California by the Bay
The Sunday before President's Day, the former fishwrap of record noted somewhat ominously for the south of the State that politics in California have tilted north.
But who can blame Washington for recognizing the trend that Californians themselves recognize? The top political name in Southern California, Antonio Villaraigosa, has been tarnished by the man's inability to deliver jobs to Los Angeles. All throughout his mayoralty, Villaraigosa has been unable to call off the bluffs of a very few self-serving billionaires; he has squandered his tme in office on tinkering with public schools in such a way that the nation only recognizes Los Angeles as a model of hopelessness. A Democrat who mostly supports ethnic-dominated labor unions and who also regularly also spurns Anglo-dominated ones at his puppeteers' insistence, the man most to blame for the diminishing of LA's political status in the State is none other than the Mayor of Los Angeles, Antonio Villaraigosa.
But also advance Richard Riordan's name as a close second. Riordan was the first Mayor to tinker seriously with schools; a multimillionaire himself, he chortled with glee when given the opportunity to start shaping LA's top school board with recreational Republican privateers. He also began the practice of privatizing select services in the City, in which very occasional waste was replaced by both waste and fraud, and his chicken little scratchings in the Wall Street Journal have, by flaunting weaknesses rather than working to cure them, made a bad economic condition far worse. Friend to the same billionaires who have made Villaraigosa such an ineffective Mayor, Riordan was the opening act of LA's decline.
And also add the name Steve Cooley, which has come to be associated with Republican politics even though the post he holds is non-partisan. Cooley's partisan rancor in dealing with political ethics cases has only given reactionary Republicans some amused and pettily vindictive moments; but nobody else pays attention. These same partisan tussles are the very moments that most disgrace him Statewide; and they are reason the race for Attorney General last year became so partisan that a little-heard name with little else other than the blessing of the word "Democrat" affixed to it could beat the far better-known Cooley.
And certainly toss onto this pile of decline the name of Fabien Nuñez, a once promising legislator whose name became synonymous with cronyism while his son's crime came to Statewide attention.

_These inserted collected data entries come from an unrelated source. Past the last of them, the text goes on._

{"formula": "Al2CS (11-20) surface", "sg": "R3m", "case": "8.7 Å film", "xc": "DFT-PBE", "specific surface energy [J/m²]": 1.16}
{"formula": "3R-WS2", "sg": "R3m", "case": "sheet, 2 layers", "xc": "DFT (LDA)", "calculated min. direct gap [eV]": 1.826, "experimental value": "bulk WS2 (3R, R3m): smallest direct gap = 2.06 eV (77 K, A exciton transition energy, exciton binding not added)"}
{"formula": "Si7CGe6", "sg": "P1", "xc": "DFT (LDA)", "cell parameter a [angstrom]": 3.775, "unit-cell edge length b [angstrom]": 6.513, "cell length c [angstrom]": 11.31}
{"formula": "Nb3Sb", "sg": "P42/mmc", "case": "Ti substituting for Nb (site 2 of 2), under -1.6% of biaxial strain in the (001) plane, 4.17% Ti", "xc": "DFT (LDA)", "remark": "doubtful", "density of electronic states g(E) within roughly 0.4 eV on either side of the Fermi level [states/eV per atom]": 0.635}
{"formula": "Hf4P2SeS3Cl2", "case": "sheet", "xc": "PET-OMAD-S (machine-learned potential)", "mixing energy relative to isostructural Hf2PS2Cl and Hf2PSe2Cl sheets [meV per atom]": 3.854}
{"formula": "ordered Cd0.25Zn0.75S0.75Se0.25", "sg": "Cm", "xc": "DFT-PBEsol", "average volume per atom [A^3/atom]": 21.4}
{"formula": "FeZr2 (101) surface", "sg": "I4/mcm", "case": "10.4 Å film", "xc": "DFT-PBEsol", "vacuum work function [eV]": 3.80}
{"formula": "Ge6SeTe5", "sg": "Cm", "case": "neutral Ge vacancy (site 2 of 6), 36-atom cell, from the pure elements", "xc": "MACE-MPA-0 (machine-learned potential)", "formation energy [eV]": 0.07}
{"formula": "ZrTiSi2", "sg": "P21/m", "case": "(010) surface, 5.5 Å film", "xc": "DFT-PBE", "remark": "doubtful: it includes the strain energy of another functional's geometry", "specific surface energy [J/m²]": 1.80}
{"formula": "HgPdMgLi (110) surface", "sg": "F-43m", "case": "4.6 Å film", "xc": "DFT-PBE", "vacuum work function [eV]": 3.71}
{"formula": "CrMgK2F6", "sg": "I4/mmm", "xc": "DFT-HSE06", "calculated energy band gap [eV]": 4.42}
{"formula": "TiRuO4", "sg": "Cmmm", "xc": "DFT-PBEsol", "E_form [eV atom⁻¹]": -2.04}
{"formula": "AlBCO", "sg": "P3m1", "xc": "PBE0@PBE", "calculated min. direct gap [eV]": 3.618}
{"formula": "rock-salt KCl", "case": "Se_Cl, 1 in 16", "xc": "DFT-PBEsol", "substitution energy [eV]": 3.62}
{"formula": "MoTaS4", "sg": "P-6m2", "case": "vanadium atom occupying a molybdenum lattice site, under +1% of biaxial strain in the (0001) plane, 1 in 4", "xc": "DFT-PBE", "remark": "doubtful: it includes the strain energy of another functional's geometry", "substitution energy [eV]": 0.05}
{"formula": "WHfSe2Te2", "sg": "P-6m2", "case": "Bi substituting for Te, 1 in 8", "xc": "PBE+D3(BJ)", "substitution energy [eV]": 0.45}
{"formula": "ordered Hf0.5Ti0.5Si (100) surface", "sg": "Pmn2_1", "case": "5.5 Å film", "xc": "optB88-vdW", "remark": "doubtful: it includes the strain energy of another functional's geometry", "specific surface energy [J/m²]": 1.97}
{"formula": "Ta3WN4", "sg": "P-6m2", "xc": "PET-OMAD-S (machine-learned potential)", "G_VRH [GPa]": 187.7, "modulus of elasticity (Hill average) [GPa]": 473.3, "C11 [GPa]": 564.2, "C12 [GPa]": 195.7, "C13 [GPa]": 196.1, "C33 [GPa]": 671.8}
{"formula": "CuPt", "sg": "P4/mmm", "case": "neutral H interstitial, 24-atom cell, Pt-rich", "xc": "r2SCAN+rVV10", "remark": "doubtful: it includes the strain energy of another functional's geometry", "formation energy [eV]": 0.24}
{"formula": "BPS4", "sg": "I222", "case": "under +2.4% of biaxial strain in the (001) plane", "xc": "rev-vdW-DF2", "cell parameter a [angstrom]": 5.394, "unit-cell edge length b [angstrom]": 5.733, "cell length c [angstrom]": 8.466, "experimental value": "BPS4 (I222): a = 5.25, b = 5.6, c = 9.04 Å (diffraction, on the paper's own axes)"}
{"formula": "SiH", "sg": "P-3m1", "case": "sheet, 1 layer", "xc": "r2SCAN+rVV10", "ionization potential (IP) [eV]": 5.28}
{"formula": "BaSrSi4", "sg": "I-4m2", "case": "(100) surface, 9.0 Å film", "xc": "DFT (LDA)", "vacuum work function [eV]": 3.20}
{"formula": "V2Nb2Ta2C5N", "sg": "Pm", "xc": "PET-OMat-S (machine-learned potential)", "G_VRH [GPa]": 104.0, "modulus of elasticity (Hill average) [GPa]": 274.1, "maximum zone-centre vibrational frequency of the computational cell [1/cm]": 735.0, "ΔH_mix relative to TaNbVN3 (P-6) and TaNbVC3 (P-6) [meV per atom]": -9.773}
{"formula": "Ta2MgO6 (001) surface", "sg": "P4_2/mnm", "case": "4.6 Å film", "xc": "DFT-PBEsol", "ionization potential (IP) [eV]": 7.43}
{"formula": "fcc Au", "xc": "DFT-PBE", "remark": "doubtful", "density of electronic states g(E) within roughly 0.4 eV on either side of the Fermi level [states/eV per atom]": 0.331}
{"formula": "ordered PbSe0.375S0.125Te0.5", "sg": "I4/mmm", "xc": "DFT-r2SCAN", "E_form [eV atom⁻¹]": -0.55}
{"formula": "InAl2P2As", "sg": "P3m1", "case": "neutral Al vacancy (next to 1 As and 3 P), 24-atom cell, from the pure elements", "xc": "SevenNet-0+D3(BJ) (machine-learned potential)", "formation energy [eV]": 3.09}
{"formula": "chalcopyrite MgSiAs2", "xc": "DFT-PBEsol", "average volume per atom [A^3/atom]": 23.4}
{"formula": "Ni2Pd (10-10) surface", "sg": "P-3m1", "case": "9.1 Å film", "xc": "MEAM (force field)", "specific surface energy [J/m²]": 1.58}
{"formula": "WMo2NbTe8", "sg": "Pm", "xc": "PBE+D3(BJ)", "mean W–neighbor distance (8 nearest neighbors) [angstrom]": 2.790, "mean Mo–neighbor distance (8 nearest neighbors) [angstrom]": 2.793}
{"formula": "ordered Ba0.5Sr0.5Hf3O6", "sg": "R3m", "xc": "MACE-MPA-0 (machine-learned potential)", "G_VRH [GPa]": 25.08, "modulus of elasticity (Hill average) [GPa]": 70.38, "C11 [GPa]": 212.6, "C12 [GPa]": 107.6, "C13 [GPa]": 68.64, "C33 [GPa]": 186.5}
{"formula": "1T-HfS2", "case": "sheet, 3 layers", "xc": "PBE+D3(BJ)", "ionization potential (IP) [eV]": 6.30}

While Bay Area pols have held onto the possibility that job creation may come from Silicon Valley or clean or green tech projects, the south has busied itself with economic drains and money pits such as half-a-billion dollar high schools and widespread foreclosure remedy plans. The Latino south's politicians have also maintained a far greater preponderance for scandal and unseemliness that has not tinged the more polite Anglo-elite north. And the south's enormous Orange County Republican base not been much of a factor in Statewide politics, only serving as the top exemplar of pasty white flight crankiness to an increasingly diverse, ecologically and environmentally friendly State. It's not a wonder, given the slips and spills of the south, that post-Schwarzenegger California is all California by the Bay.